By Jennifer Harper INSIDE THE BELTWAY

STRONG BREW

The term "tea-bagger" is like uttering the "n" word, some say. Though he aspires to promote civility, evidence has surfaced that President Obama has added "tea-bagger" to his public lexicon, though it's considered a cheap and tawdry insult by "tea party" activists. Watchdogs at Americans for Tax Reform (ATR) barked when they saw the proof, tucked in a sneak peak of Newsweek columnist Jonathan Alter's new book, "The Promise: President Obama, Year One," to be released May 18. Indeed, it appears the president joined certain partisan critics and the liberal media, and took the tea-bag plunge.

"This remark is the equivalent of using the 'n' word. It shows contempt for middle America, expressed knowingly, contemptuously, on purpose, and with a smirk. It is indefensible to use this word. The president knows what it means, and his people know what it means. The public thought we reached a new low of incivility during the Clinton administration. Well, the Obama administration has just outdone them," ATR president Grover Norquist tells Inside The Beltway.

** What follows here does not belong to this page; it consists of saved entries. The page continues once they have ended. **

{"compound": "rhombohedral platinum(10-11)", "space_group": "R3m", "method": "an ML model of the study of adsorption in HSE06 (starting from r²SCAN's structures)", "F adsorption energy (HSE06) [eV]": 0.8}
{"compound": "monoclinic arsenic dioxide", "space_group": "C2", "method": "ML-DFT-HSE06", "high-frequency dielectric constant": 3.4}
{"compound": "P63/mmc Ru(10-10) on Pbam Bi2Al4O9(100)", "method": "ML-r²SCAN+rVV10", "remark": "this method failed a lab check", "work of separation [J/m^2]": 1.5}
{"compound": "trigonal SnAs4Se7", "space_group": "P-3m1", "method": "ML-r²SCAN+rVV10", "effective hole mass [m0]": 0.4}
{"compound": "AsCo(PO4)2", "space_group": "P21/m", "method": "ML-DFT-HSE06", "predicted band-gap energy [eV]": 3.5}
{"compound": "cubic Ba2AuAs", "space_group": "Fm-3m", "method": "ML-r²SCAN and r²SCAN+rVV10", "static εr": 30}
{"compound": "β-Al1.25In0.25Ga0.5O3/β-Al1.5Ga0.5O3 on β-Al0.5In0.25Ga1.25O3(001)", "method": "an ML model of a dielectric-dependent hybrid + SOC", "remark": "this method failed a lab check", "hole barrier from β-Al1.25In0.25Ga0.5O3 into β-Al1.5Ga0.5O3 [eV]": 0.1}
{"compound": "monoclinic MgCuAs2O7", "space_group": "P2_1/c", "system": "neutral As vacancy defect, under arsenic-rich conditions", "method": "ML-DFT-r2SCAN", "formation energy E_f [eV]": 8.1}
{"compound": "orthorhombic HfZrAl2Cu2S8", "space_group": "Imma", "system": "Cu vacancy defect", "method": "ML-r²SCAN with HSE06 band edges", "remark": "further charges may be stable", "(0/1−) acceptor level above the valence band [eV]": 0.0}
{"compound": "orthorhombic Ba2OS", "space_group": "Pmmn", "method": "ML-DFT-r2SCAN", "lattice contribution to the thermal conductivity at 300 K (directional average, single isotope per element, r2SCAN + BTE) [W/(m K)]": 2.4}
{"compound": "cubic Au3Hg(221)", "space_group": "Pm-3m", "method": "ML-DFT-r2SCAN", "γ_surf [J/m^2]": 0.6}
{"compound": "hexagonal actinium trifluoride", "space_group": "P6_3cm", "method": "ML-DFT-HSE06", "predicted band-gap energy [eV]": 9.2}
{"compound": "triclinic LiAlBr2Cl2", "space_group": "P1", "system": "temperature: 300 K", "method": "ML-r²SCAN+rVV10", "isotopically pure lattice thermal conductivity [W/(m K)]": 0.8}
{"compound": "BaBiO3(10-1) [C2/m]/Bi2O3(010) [P2_1/c] stack", "method": "ML-r²SCAN+rVV10 with HSE06 band edges", "hole barrier from BaBiO3 into Bi2O3 [eV]": 0.9}
{"compound": "MnIr2Al3", "space_group": "P4/mmm", "system": "(001) surface", "method": "ML-DFT-r2SCAN", "γ_surf [J/m^2]": 2.0}
{"compound": "orthorhombic ZnBe3O4", "space_group": "Pmn2_1", "method": "ML-DFT-HSE06", "predicted band-gap energy [eV]": 6.4}
{"compound": "Ba2SrSn2O7", "space_group": "I4/mmm", "system": "Sn migration by the vacancy mechanism, charge: 3, path: the easiest", "method": "ML-r²SCAN on a learned potential's paths", "migration energy ΔEm [eV]": 2.6}
{"compound": "orthorhombic Ca4AuSn3", "space_group": "Pmm2", "system": "Ca/Sn site exchange, charge: 0", "method": "ML-DFT-r2SCAN", "formation energy of a close antisite pair [eV]": 2.2}
{"compound": "Nb3Pt/N-terminated diamond(001)", "method": "ML-DFT-r2SCAN", "interface energy [J/m^2]": 2.5}
{"compound": "orthorhombic Te5Si(131)", "space_group": "Cmmm", "method": "ML-DFT-r2SCAN", "E_vac − EF [eV]": 4.7}
{"compound": "LaBi3O6", "space_group": "P21", "system": "(010) surface", "method": "ML-DFT-r2SCAN", "E_vac − E_VBM [eV]": 5.2}
{"compound": "tetragonal Y6Ta3Zn4N9", "space_group": "P-42m", "method": "ML-r²SCAN+rVV10", "bulk modulus B [GPa]": 164}
{"compound": "Th6Np2Sb4Pd3Ru9", "space_group": "Cm", "method": "ML-DFT-r2SCAN", "ΔEf [eV atom⁻¹]": -0.7}
{"compound": "orthorhombic Nb3AuC2(010)", "space_group": "Pca2_1", "method": "ML-DFT-r2SCAN", "E_vac − EF [eV]": 4.6}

- amorphous Ge24Ga13As7Se56: ML-r²SCAN+rVV10 (remark: a learned potential made the glass) density 4.6 g/cm^3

Values estimated by a neural network for known or invented materials (not first-principles results):

Task: estimate the ML-DFT-r2SCAN result for La2In2Ni in C2/m.
Answer: daylight transmittance of a 10 nm film 26.5 %

Task: estimate the ML-DFT-r2SCAN result for BeNi4Ru12Pt3 in C2/m.
Answer: daylight transmittance of a 10 nm film 9.1 %

Q: What does ML-DFT-r2SCAN give for CaIr4Al2 in I4/mmm?
A: The daylight transmittance of a 10 nm film is 19.7 %.

Task: estimate the ML-DFT-r2SCAN result for Zr4GeC2Bi in P4/m.
Answer: daylight transmittance of a 10 nm film 27.9 %

Q: What does ML-DFT-r2SCAN give for La7ZrZn38Ni2Pt14 in Immm?
A: The daylight transmittance of a 10 nm film is 27.4 %.

Task: estimate the ML-DFT-r2SCAN result for Ti2V5Rh3Au in Cmmm.
Answer: daylight transmittance of a 10 nm film 15.1 %

Q: What does ML-DFT-r2SCAN give for Si2FeGa in P-3m1?
A: The daylight transmittance of a 10 nm film is 25.2 %.

Task: estimate the ML-DFT-r2SCAN result for SrLa3InNi2Sb7 in I4mm.
Answer: daylight transmittance of a 10 nm film 32.1 %

Q: What does ML-DFT-r2SCAN give for Mo2PdB3 in P4mm?
A: The daylight transmittance of a 10 nm film is 19.1 %.

Task: estimate the ML-DFT-r2SCAN result for CaAg4Au in F-43m.
Answer: daylight transmittance of a 10 nm film 41.2 %

Q: What does ML-DFT-r2SCAN give for Ag2ZnHf6 in C2/m?
A: The daylight transmittance of a 10 nm film is 21.2 %.

Task: estimate the ML-DFT-r2SCAN result for YPt2SiAl in P4/nmm.
Answer: daylight transmittance of a 10 nm film 41.9 %

Task: estimate the ML-DFT-r2SCAN result for Cu3Co in P2/m.
Answer: daylight transmittance of a 10 nm film 24.6 %

Q: What does ML-DFT-r2SCAN give for Th4Cu3B8Ir9 in P4/mcc?
A: The daylight transmittance of a 10 nm film is 22.7 %.

Q: What does ML-r2SCAN+rVV10 give for Y4BiSb3 in Pm?
A: The daylight transmittance of a 10 nm film is 32.7 %.

Task: estimate the ML-DFT-r2SCAN result for Y3Au2In9 in Immm.
Answer: daylight transmittance of a 10 nm film 16.3 %

Task: estimate the ML-DFT-r2SCAN result for Co3AuB in C2/m.
Answer: daylight transmittance of a 10 nm film 23.7 %

Q: What does ML-DFT-r2SCAN give for CsHfTaIn2Au6 in I-4m2?
A: The daylight transmittance of a 10 nm film is 27.2 %.

Q: What does ML-DFT-r2SCAN give for Ba3Co7NiP6Pd6 in I4/mmm?
A: The daylight transmittance of a 10 nm film is 32.7 %.

Task: estimate the ML-DFT-r2SCAN result for Sb2Pt3Si4 in Cmce.
Answer: daylight transmittance of a 10 nm film 20.1 %

Q: What does ML-DFT-r2SCAN give for Ba2Mg2GeSi in P-6m2?
A: The daylight transmittance of a 10 nm film is 32.4 %.

Task: estimate the ML-DFT-r2SCAN result for Sn4RhAg in P4/mmm.
Answer: daylight transmittance of a 10 nm film 17.7 %

Task: estimate the ML-DFT-r2SCAN result for HfMnZn2 in Cmmm.
Answer: daylight transmittance of a 10 nm film 24.8 %

Task: estimate the ML-DFT-r2SCAN result for MnNi5Ge3 in P63/mcm.
Answer: daylight transmittance of a 10 nm film 28.8 %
# A fitted model's guesses for real and hypothetical materials

When the ZrO₂–LuTa interface, interfacial oxygen 2 nm⁻² is calculated with ML-r2SCAN (remark: a learned potential made the glass), the unrelaxed work of separation is 4.54 J/m². When ordered KGe₀.₇₅Si₀.₂₅P in Pm, no. 6 is calculated with ML-r2SCAN, the shear modulus is 12.4 GPa. When Hf3 W1(310) surface in Pm-3n, no. 223 is calculated with ML-r2SCAN, the surface energy is 1.95 J/m2. When Ba3 Co2 O12 Ra4 Te1 in Pc, no. 7 is calculated with ML-r2SCAN+U, the hole mass is 14.6 m_e.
# Predictions of a model fitted to DFT for materials that may not exist

Compound; Theory; Remark; Valence band offset of the film with respect to the substrate [eV]
P4/nmm ThOTe(001) on P-6m2 InSe(0001); ML-r2SCAN+rVV10 with HSE06 band edges; -; 0.14
Fm-3m SrO(100) on P-3m1 ZrS2(0001); ML-r2SCAN+rVV10 with HSE06 band edges; -; 0.56
HfSiO4(110) [I41/amd] grown on FeAs2(101) [Pnnm]; ML-r2SCAN+rVV10 with HSE06 band edges; -; -4.02
CaO(100) [Fm-3m] grown on Ge2ON2(110) [Cmc21]; ML-r2SCAN+rVV10 with HSE06 band edges; -; 0.00
P4/nmm WO3(001) on Pnma LaYO3(100); ML-r2SCAN+rVV10 with HSE06 band edges; -; -0.89
BeAl2O4(100) [Pnma] grown on GeSb2Te4(0001) [R-3m]; ML-r2SCAN+rVV10 with HSE06 band edges; -; -2.29
Cu2SiS3(010) [Cc] grown on SnTe(110) [Fm-3m], lattice match 2; ML-r2SCAN+rVV10 with HSE06 band edges; -; -0.95
KCl(100) [Fm-3m] grown on BaI2(100) [Pnma]; ML-r2SCAN+rVV10 with HSE06 band edges; -; -1.08
P2/c MgWO4(010) on P63/mmc MoSe2(0001); ML-r2SCAN+rVV10 with HSE06 band edges; -; -2.53
CaPtO3(010) [Cmcm] grown on MgSe2(100) [Pa-3]; ML-r2SCAN+rVV10 with HSE06 band edges; -; -0.59
Ba3V2O8(01-12) [R-3m] grown on ZnCl2(010) [Pna21]; ML-r2SCAN+rVV10 with HSE06 band edges; -; 0.33
BaZrO3(110) [Pm-3m] grown on PbF4(001) [I4/mmm]; ML-r2SCAN+rVV10 with HSE06 band edges; -; 2.79
KHoS2(0001) [R-3m] grown on MoTe2(0001) [P63/mmc], lattice match 2; ML-r2SCAN+rVV10 with HSE06 band edges; 4f levels left out; 0.70
Fm-3m NaBr(100) on Fm-3m LuN(100); ML-r2SCAN+rVV10 with HSE06 band edges; -; -3.30
Sb2Te3(0001) [R-3m] grown on Sr2Si(001) [Pnma]; ML-r2SCAN+rVV10 with HSE06 band edges; -; -0.19
Pca21 ZrO2(110) on C2/m SrBiO3(111); ML-r2SCAN+rVV10 with HSE06 band edges; -; -1.80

Ca₄Mn₂CoSi₂Ge₆ (P2/m) was studied in ML-r²SCAN, where its plasma frequency equals 2.33 eV.

BaIrP (Cmce) was studied in ML-r²SCAN, where its plasma frequency equals 1.93 eV.

Ru2TaSn (I4/mmm) was studied in ML-r²SCAN, where its plasma frequency equals 3.96 eV.

Within ML-r²SCAN, YSrIn₆ (P4/mmm) is found to have a plasma frequency of 6.04 eV.

Within ML-r²SCAN, RhTi3Te6 (R-3) is found to have a plasma frequency of 2.07 eV.

Al₃ZnCu₁₀Au₁₀ (C2/m) was studied in ML-r²SCAN, where its plasma frequency equals 6.54 eV.

In₅Rh₆As (Immm) was studied in ML-r²SCAN, where its plasma frequency equals 4.08 eV.

Within ML-r2SCAN+rVV10, Cu₂GeSiAs₄ (Fmm2) is found to have a plasma frequency of 3.57 eV.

Estimates, from a fitted model

For each compound: ML-estimated thermal conductivity [W/(m K)]; ML-estimated indentation hardness [gigapascals]; ML-estimated average atomic volume [Å³/atom]; ML-estimated Young's modulus [gigapascals]; ML-estimated Debye temperature θ_D [K]
Cd4GdAl3O10 = 2.47 7.4 12.5 135 410
Hf2CoO5 (Cmcm) = 3.98 9.7 12.3 201 420
VAs3 = 4.46 5.6 17.0 169 380
PbY = 22.8 1.50 28 83 210
RbCaCl3 (Pm-3m) = 1.64 0.433 30 32.8 240
KSb0.98Er0.02F4 = 0.92 0.99 17.2 28.0 220
ZnSn(AlO3)2 = 5.5 12.3 10.2 238 590
Ba3Y6IrSe12S2 = 0.97 2.86 26 75 240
{"formula": "Sr₄As₂O", "sg": "I4mm, No. 107", "xc": "ML-r2SCAN+rVV10", "predicted volume deformation potential of the minimum direct band gap [eV]": 1.13}
{"formula": "GaBN₂", "sg": "R-3m, No. 166", "case": "(10-14) surface plane", "xc": "ML-r2SCAN meta-GGA", "scalar surface stress ½ Tr f (positive if tensile) [N/m]": 1.26}
{"formula": "Mg7BaIr2O12", "sg": "R32", "xc": "ML-r2SCAN meta-GGA", "pressure coefficient of the band gap dE_g/dP [meV/GPa]": -7}
{"formula": "Ta₃Ti₆CrFe₃Ru₃", "sg": "Cm, No. 8", "xc": "ML-r2SCAN meta-GGA", "T_vis of a 10 nm film [%]": 14.0}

There is not always parity in these situations. There were outraged calls for Rep. Dan Burton's resignation and massive press coverage after the Indiana Republican called President Clinton a "scumbag" during the Monica Lewinsky matter in 1998.

The offending passage that started the tea-bagger shuffle? Mr. Alter wrote, "Obama said that the unanimous House vote against the Recovery Act 'set the tenor for the whole year': 'That helped to create the tea-baggers and empowered that whole wing of the Republican Party to where it now controls the agenda for the Republicans.' "

Mr. Obama himself was recently ruing the contentious state of politics, noting Saturday at a college commencement speech, "We've got politicians calling each other all sorts of unflattering names. Pundits and talking heads shout at each other. The media tends to play up every hint of conflict, because it makes for a sexier story."